We moved in just before the monsoon.  Dehra Dun was the closest place to get furniture and household goods.  It was an hour down the hill.  Tony spent the first week driving up and down the mountain to order and pick up all the things we needed.  He would go down to place an order and told he should come back in two days.  There was no way to contact us so he had to drive all the way down only to be told that it wasn’t ready.  It happened so many times and it was stretching and frustrating.


The road down to our house.

At the same time, it was exciting.  It was a simple but new construction and we were the first tenants.  We loved it from day one. It was right on the road, on a steep hill.  There wasn’t much traffic but lots of drunken men who loved to sing at the top of their voices in the middle of the night on their way down the hill.

We had been sleeping on mattresses on the floor, waiting for our beds to be delivered.  On the day Tony was going to pick them up, he woke up and looked into the eyes of a scorpion.  It was on the floor right next to him.  We were told it was a sign that the monsoon was on its way.  We were also told that they were pretty harmless and no one had died from a scorpion sting.  Still, it wasn’t the best sight first thing in the morning.

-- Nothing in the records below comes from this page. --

| 46 | 3.20 | 0.0440 | 0.1362 | 0.2734 | 0.0014 | 1.16 |
| 47 | 3.25 | 0.0347 | 0.1096 | 0.2206 | 0.0012 | 1.44 |
| 48 | 3.32 | 0.0510 | 0.1633 | 0.3293 | 0.0017 | 0.965 |
| 49 | 3.33 | 0.0473 | 0.1455 | 0.2919 | 0.0012 | 1.09 |
| 50 | 3.45 | 0.0366 | 0.1130 | 0.2270 | 0.0016 | 1.39 |
| 51 | 3.52 | 0.0491 | 0.1489 | 0.2983 | 0.0012 | 1.06 |
| 52 | 3.60 | 0.0451 | 0.1389 | 0.2788 | 0.0012 | 1.14 |
| 53 | 3.71 | 0.0525 | 0.1553 | 0.3103 | 0.0022 | 1.01 |
| 54 | 3.72 | 0.0578 | 0.1720 | 0.3439 | 0.0020 | 0.915 |
| 55 | 3.75 | 0.0605 | 0.1810 | 0.3622 | 0.0015 | 0.872 |
| 56 | 3.77 | 0.0545 | 0.1619 | 0.3238 | 0.0016 | 0.973 |
| 57 | 3.84 | 0.0513 | 0.1543 | 0.3090 | 0.0017 | 1.02 |
| 58 | 3.88 | 0.0744 | 0.2290 | 0.4600 | 0.0017 | 0.690 |
| 59 | 3.91 | 0.0637 | 0.1887 | 0.3772 | 0.0019 | 0.835 |
| 60 | 3.93 | 0.0593 | 0.1745 | 0.3486 | 0.0046 | 0.889 |
| 61 | 4.03 | 0.0447 | 0.1309 | 0.2614 | 0.0036 | 1.18 |
| 62 | 4.08 | 0.0557 | 0.1644 | 0.3286 | 0.0019 | 0.957 |
| 63 | 4.12 | 0.0558 | 0.1640 | 0.3277 | 0.0001 | 0.970 |
| 64 | 4.22 | 0.0628 | 0.1855 | 0.3709 | 0.0006 | 0.855 |
| 65 | 4.38 | 0.0701 | 0.2065 | 0.4128 | 0.0068 | 0.746 |
| 66 | 4.40 | 0.0664 | 0.2001 | 0.4011 | 0.0021 | 0.787 |
| 67 | 4.45 | 0.0668 | 0.2018 | 0.4047 | 0.0067 | 0.763 |
| 68 | 4.63 | 0.0807 | 0.2419 | 0.4847 | 0.0185 | 0.611 |
| 69 | 5.04 | 0.0588 | 0.1717 | 0.3428 | 0.0589 | 0.690 |
| 70 | 5.28 | 0.1667 | 0.5186 | 1.0428 | 0.0296 | 0.290 |
| 71 | 5.82 | 0.1991 | 0.6122 | 1.2304 | 0.1235 | 0.216 |
| 72 | 6.28 | 0.1754 | 0.5237 | 1.0488 | 0.0000 | 0.304 |
| 73 | 6.38 | 0.1468 | 0.4108 | 0.8165 | 0.1376 | 0.290 |
| 74 | 6.78 | 0.1229 | 0.3374 | 0.6693 | 0.0000 | 0.472 |
| 75 | 7.27 | 0.1371 | 0.3889 | 0.7740 | 0.0704 | 0.347 |
| 76 | 7.32 | 0.1568 | 0.4375 | 0.8687 | 0.0197 | 0.348 |
| 77 | 7.86 | 0.1783 | 0.4700 | 0.9270 | 0.1002 | 0.279 |
| 78 | 8.11 | 0.1486 | 0.3950 | 0.7796 | 0.0050 | 0.398 |
| 79 | 8.52 | 0.0962 | 0.2450 | 0.4811 | 0.1593 | 0.394 |
| 80 | 8.63 | 0.1514 | 0.3737 | 0.7309 | 0.0000 | 0.426 |
| 81 | 8.85 | 0.1558 | 0.3758 | 0.7328 | 0.0549 | 0.370 |

Over the whole mesh at 300 K, with the branches numbered by frequency and the means weighted by heat capacity:

| Branch | Mean THz | Heat capacity (kJ/(m³ K)) | Mean speed (km/s) | Mean width (THz) | Particle conductivity (mW/(m K)) |
| --- | --- | --- | --- | --- | --- |
| 1 | 0.52 | 16.2 | 0.733 | 0.2645 | 11.5 |
| 2 | 0.62 | 16.2 | 0.685 | 0.2350 | 14.6 |
| 3 | 0.75 | 16.2 | 0.652 | 0.1532 | 13.6 |
| 4 | 0.86 | 16.2 | 0.505 | 0.1202 | 3.3 |
| 5 | 0.96 | 16.2 | 0.465 | 0.1933 | 2.4 |
| 6 | 1.04 | 16.2 | 0.384 | 0.2585 | 1.1 |
| 7 | 1.12 | 16.2 | 0.305 | 0.2848 | 0.5 |
| 8 | 1.19 | 16.2 | 0.324 | 0.2545 | 0.5 |
| 9 | 1.27 | 16.2 | 0.350 | 0.2682 | 0.6 |
| 10 | 1.35 | 16.2 | 0.323 | 0.2287 | 0.7 |
| 11 | 1.42 | 16.2 | 0.334 | 0.1900 | 0.7 |
| 12 | 1.50 | 16.2 | 0.363 | 0.1847 | 0.9 |
| 13 | 1.57 | 16.2 | 0.364 | 0.1685 | 0.9 |
| 14 | 1.64 | 16.2 | 0.353 | 0.1630 | 0.9 |
| 15 | 1.72 | 16.2 | 0.294 | 0.1567 | 0.6 |
| 16 | 1.78 | 16.2 | 0.293 | 0.1639 | 0.6 |
| 17 | 1.84 | 16.1 | 0.271 | 0.1691 | 0.5 |
| 18 | 1.89 | 16.1 | 0.242 | 0.1499 | 0.5 |
| 19 | 1.96 | 16.1 | 0.259 | 0.1876 | 0.4 |
| 20 | 2.01 | 16.1 | 0.250 | 0.1706 | 0.4 |
| 21 | 2.07 | 16.1 | 0.251 | 0.1415 | 0.5 |
| 22 | 2.12 | 16.1 | 0.245 | 0.1356 | 0.5 |
| 23 | 2.18 | 16.1 | 0.253 | 0.1372 | 0.5 |
| 24 | 2.25 | 16.1 | 0.256 | 0.1401 | 0.6 |
| 25 | 2.30 | 16.1 | 0.238 | 0.1372 | 0.5 |
| 26 | 2.35 | 16.1 | 0.257 | 0.1515 | 0.5 |
| 27 | 2.41 | 16.1 | 0.206 | 0.1492 | 0.3 |
| 28 | 2.45 | 16.1 | 0.218 | 0.1502 | 0.3 |
| 29 | 2.51 | 16.1 | 0.209 | 0.1391 | 0.3 |
| 30 | 2.55 | 16.0 | 0.215 | 0.1427 | 0.3 |
| 31 | 2.60 | 16.0 | 0.203 | 0.1369 | 0.3 |
| 32 | 2.64 | 16.0 | 0.216 | 0.1392 | 0.3 |
| 33 | 2.69 | 16.0 | 0.213 | 0.1414 | 0.3 |
| 34 | 2.74 | 16.0 | 0.183 | 0.1367 | 0.3 |
| 35 | 2.78 | 16.0 | 0.191 | 0.1391 | 0.3 |
| 36 | 2.82 | 16.0 | 0.189 | 0.1401 | 0.3 |
| 37 | 2.86 | 16.0 | 0.185 | 0.1452 | 0.3 |
| 38 | 2.90 | 16.0 | 0.188 | 0.1419 | 0.3 |
| 39 | 2.94 | 16.0 | 0.212 | 0.1383 | 0.3 |
| 40 | 2.99 | 16.0 | 0.215 | 0.1403 | 0.4 |
| 41 | 3.03 | 16.0 | 0.208 | 0.1448 | 0.3 |
| 42 | 3.07 | 15.9 | 0.210 | 0.1487 | 0.3 |
| 43 | 3.12 | 15.9 | 0.215 | 0.1443 | 0.3 |
| 44 | 3.16 | 15.9 | 0.214 | 0.1462 | 0.3 |
| 45 | 3.20 | 15.9 | 0.193 | 0.1459 | 0.3 |
| 46 | 3.25 | 15.9 | 0.221 | 0.1438 | 0.3 |
| 47 | 3.30 | 15.9 | 0.193 | 0.1444 | 0.3 |
| 48 | 3.33 | 15.9 | 0.189 | 0.1442 | 0.3 |
| 49 | 3.38 | 15.9 | 0.244 | 0.1508 | 0.4 |
| 50 | 3.44 | 15.9 | 0.221 | 0.1514 | 0.3 |
| 51 | 3.50 | 15.8 | 0.221 | 0.1513 | 0.3 |
| 52 | 3.54 | 15.8 | 0.199 | 0.1532 | 0.3 |
| 53 | 3.61 | 15.8 | 0.219 | 0.1571 | 0.3 |
| 54 | 3.67 | 15.8 | 0.175 | 0.1573 | 0.2 |
| 55 | 3.72 | 15.8 | 0.143 | 0.1688 | 0.1 |
| 56 | 3.77 | 15.8 | 0.212 | 0.1788 | 0.3 |
| 57 | 3.83 | 15.8 | 0.198 | 0.1891 | 0.2 |
| 58 | 3.87 | 15.8 | 0.177 | 0.1888 | 0.2 |
| 59 | 3.92 | 15.7 | 0.176 | 0.1733 | 0.2 |
| 60 | 3.97 | 15.7 | 0.159 | 0.1664 | 0.2 |
| 61 | 4.02 | 15.7 | 0.157 | 0.1802 | 0.1 |
| 62 | 4.09 | 15.7 | 0.148 | 0.1753 | 0.1 |
| 63 | 4.19 | 15.7 | 0.171 | 0.1844 | 0.2 |
| 64 | 4.27 | 15.6 | 0.205 | 0.2000 | 0.2 |
| 65 | 4.36 | 15.6 | 0.139 | 0.1910 | 0.1 |
| 66 | 4.42 | 15.6 | 0.125 | 0.2085 | 0.1 |
| 67 | 4.48 | 15.6 | 0.207 | 0.2082 | 0.2 |
| 68 | 4.64 | 15.5 | 0.078 | 0.2755 | 0.0 |
| 69 | 5.03 | 15.4 | 0.060 | 0.2231 | 0.0 |
| 70 | 5.46 | 15.3 | 0.505 | 0.4751 | 0.6 |
| 71 | 5.85 | 15.1 | 0.170 | 0.8533 | 0.0 |
| 72 | 6.41 | 14.9 | 0.348 | 0.5603 | 0.2 |
| 73 | 6.58 | 14.8 | 0.436 | 0.5752 | 0.4 |
| 74 | 6.92 | 14.7 | 0.365 | 0.4735 | 0.3 |
| 75 | 7.26 | 14.6 | 0.271 | 0.6324 | 0.2 |
| 76 | 7.52 | 14.4 | 0.509 | 0.4074 | 0.7 |
| 77 | 7.93 | 14.3 | 0.531 | 0.5222 | 0.7 |
| 78 | 8.25 | 14.1 | 0.355 | 0.5537 | 0.2 |
| 79 | 8.47 | 14.0 | 0.335 | 0.4694 | 0.2 |
| 80 | 8.68 | 13.9 | 0.263 | 0.6557 | 0.2 |
| 81 | 8.95 | 13.8 | 0.702 | 0.4089 | 1.0 |

The heat capacity comes to 1.28 MJ/(m³ K), and the last column to 0.0739 W/(m K). The mean mode moves at 0.27 km/s and has a width of 0.22 THz, against a mean spacing between branches of 9.24/81 = 0.11 THz. Weighted by the particle conductivity, the median speed is 1.07 km/s, the median lifetime 2.3 ps and the median mean free path 2.2 nm.

The lifetimes at 300 K of 2,500 modes of S1, picked at random from the mesh's distinct wave vectors. Modes below the dashed line overlap their neighbours, as do some above it where branches crowd. Below the solid line a mode would hardly oscillate, and 3 of those drawn lie there.

### The conductivity

Conductivities are in W/(m K). x, y and z are the Cartesian axes in which the conventional cell's unit vectors are a = (1.000, 0.000, 0.000), b = (0.006, 1.000, 0.000), c = (0.181, 0.210, 0.961).

| T (K) | xx | yy | zz | yz | xz | xy | Mean as particles | Mean between branches | Mean in total | Width ÷ frequency, capped at 100%, mean by heat capacity |
| --- | --- | --- | --- | --- | --- | --- | --- | --- | --- | --- |
| 50 | 0.439 | 0.524 | 0.534 | 0.113 | −0.004 | −0.019 | 0.422 | 0.077 | 0.499 | 1.6% |
| 100 | 0.338 | 0.365 | 0.378 | 0.070 | −0.013 | −0.004 | 0.213 | 0.148 | 0.361 | 2.9% |
| 150 | 0.312 | 0.324 | 0.340 | 0.058 | −0.015 | −0.001 | 0.144 | 0.181 | 0.325 | 4.2% |
| 200 | 0.300 | 0.305 | 0.322 | 0.051 | −0.015 | 0.000 | 0.109 | 0.199 | 0.309 | 5.6% |
| 300 | 0.286 | 0.286 | 0.302 | 0.043 | −0.015 | 0.002 | 0.074 | 0.217 | 0.291 | 8.2% |
| 400 | 0.279 | 0.277 | 0.290 | 0.038 | −0.014 | 0.002 | 0.056 | 0.226 | 0.282 | 10.8% |
| 500 | 0.273 | 0.272 | 0.282 | 0.034 | −0.013 | 0.003 | 0.045 | 0.231 | 0.276 | 13.3% |
| 600 | 0.270 | 0.268 | 0.275 | 0.031 | −0.013 | 0.003 | 0.037 | 0.233 | 0.271 | 15.8% |
| 750 | 0.265 | 0.263 | 0.267 | 0.027 | −0.012 | 0.003 | 0.030 | 0.235 | 0.265 | 19.3% |
| 900 | 0.261 | 0.260 | 0.261 | 0.024 | −0.011 | 0.004 | 0.025 | 0.235 | 0.261 | 22.7% |

At 300 K the principal values are 0.247, 0.287 and 0.340, and the terms between branches give 75% of the mean. From 300 to 600 K the mean goes as T to the power −0.11, where particles with a classical heat capacity would give −1. The value at 50 K hangs on few modes, and is the least sure.
  FREE ENERGIE OF THE ION-ELECTRON SYSTEM (eV)
  ---------------------------------------------------
  free  energy   TOTEN  =       -50.4586327477 eV
  energy  without entropy=      -50.4510193344  energy(sigma->0) =      -50.45482604
 Edisp (eV)   -0.69425
  in kB      -7.52785    -7.52785   -16.33553     0.00000     0.00000     0.00000
  external pressure =      -10.46 kB  Pullay stress =        0.00 kB
 VOLUME and BASIS-vectors are now :
 -----------------------------------------------------------------------------
  energy-cutoff  :      600.00
  volume of cell :       63.10
      direct lattice vectors                 reciprocal lattice vectors
     0.000000000 -3.305444247  0.000000000     0.000000000 -0.302531196  0.086579664
    -3.305444247  0.000000000  0.000000000    -0.302531196  0.000000000 -0.086579664
     1.652722123 -1.652722123 -5.775028194     0.000000000  0.000000000 -0.173159328
  length of vectors
     3.305444247  3.305444247  6.230082783     0.314676282  0.314676282  0.173159328

VASP's OUTCAR for Sc2GaH2, relaxed in r2SCAN+D4
  FREE ENERGIE OF THE ION-ELECTRON SYSTEM (eV)
  ---------------------------------------------------
  free  energy   TOTEN  =       -50.2767838583 eV
  energy  without entropy=      -50.2691177712  energy(sigma->0) =      -50.27295081
  Edisp (eV):   -0.50955
  in kB      -6.87251    -6.87251   -16.03773     0.00000     0.00000     0.00000
  external pressure =       -9.93 kB  Pullay stress =        0.00 kB
 VOLUME and BASIS-vectors are now :
 -----------------------------------------------------------------------------
  energy-cutoff  :      600.00
  volume of cell :       63.44
      direct lattice vectors                 reciprocal lattice vectors
     0.000000000 -3.308769933  0.000000000     0.000000000 -0.302227118  0.086286124
    -3.308769933  0.000000000  0.000000000    -0.302227118  0.000000000 -0.086286124
     1.654384967 -1.654384967 -5.794674490     0.000000000  0.000000000 -0.172572247
  length of vectors
     3.308769933  3.308769933  6.249178481     0.314303239  0.314303239  0.172572247

VASP's OUTCAR for Sc2GaH2, relaxed in r2SCAN+rVV10
  FREE ENERGIE OF THE ION-ELECTRON SYSTEM (eV)
  ---------------------------------------------------
  free  energy   TOTEN  =       -48.76745882 eV
  energy  without entropy=      -48.75981993  energy(sigma->0) =      -48.76363937
  in kB      -6.42012    -6.42012   -15.49015     0.00000     0.00000     0.00000
  external pressure =       -9.44 kB  Pullay stress =        0.00 kB
 VOLUME and BASIS-vectors are now :
 -----------------------------------------------------------------------------
  energy-cutoff  :      600.00
  volume of cell :       63.72
      direct lattice vectors                 reciprocal lattice vectors
     0.000000000 -3.315062245 -0.000000000     0.000000000 -0.301653461  0.086234739
    -3.315062245 -0.000000000 -0.000000000    -0.301653461  0.000000000 -0.086234739
     1.657531122 -1.657531122 -5.798127348     0.000000000  0.000000000 -0.172469479
  length of vectors
     3.315062245  3.315062245  6.254046657     0.313737535  0.313737535  0.172469479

Tony arrived home from Dehra Dun with the jeep fully loaded.  Most of our furniture was in and the house was looking lovely so we took a drive up to the bazaar to get something to eat.  While we were there the sky turned a charcoal grey.   A huge wind came up and down came the rain.  We found shelter in a little shop but realised that we could be there all night.  We got home happy and soaking wet.  The laughter didn’t last long.  Our stairwell was like a river.  We walked onto our balcony and were ankle deep in water.  Our entire house was flooded.  The builder had forgotten to put drain-pipes on the balcony, so it filled up like a swimming pool.

My first thought was, thank goodness our mattresses were on up on the beds.  After the initial shock, we got stuck in and started getting the water soaked up with towels and buckets.  The girls stripped down to their panties and were skidding around on their bottoms and tummies and having a whale of a time.

I was out on the balcony squeezing out a towel and heard someone shout in an Aussie accent, “Hi, are you Linda Johnson?”  I looked up the road and there was a really big built guy looking visibly shaken.  He came up and told us about all the hellish things that had happened to him while travelling in India. HIs passport had been stolen and he had been ripped off left right and centre.   He had tears in his eyes.  He was in a bad place.  Someone had told him about us and by some miracle he managed to find our house.  We invited him to stay until he recovered from his culture shock.  We gave him a bucket and towel and he got to work.


Jason and the girls mopping up

Tony was frustrated and upset.  His first thought was, “God, this is NOT funny”.  Then God clearly said, “I told you I would take you to a place where you would put your feet in water.”  That changed everything.  Suddenly, we knew that we were in the exact place where God wanted us to be; the town, the neighbourhood and the house.  It was amazing.  The flood was a sign and a wonder.  We were thrilled that God was watching. He knew we were desperate to be in His perfect will.  In that second, we had no doubt.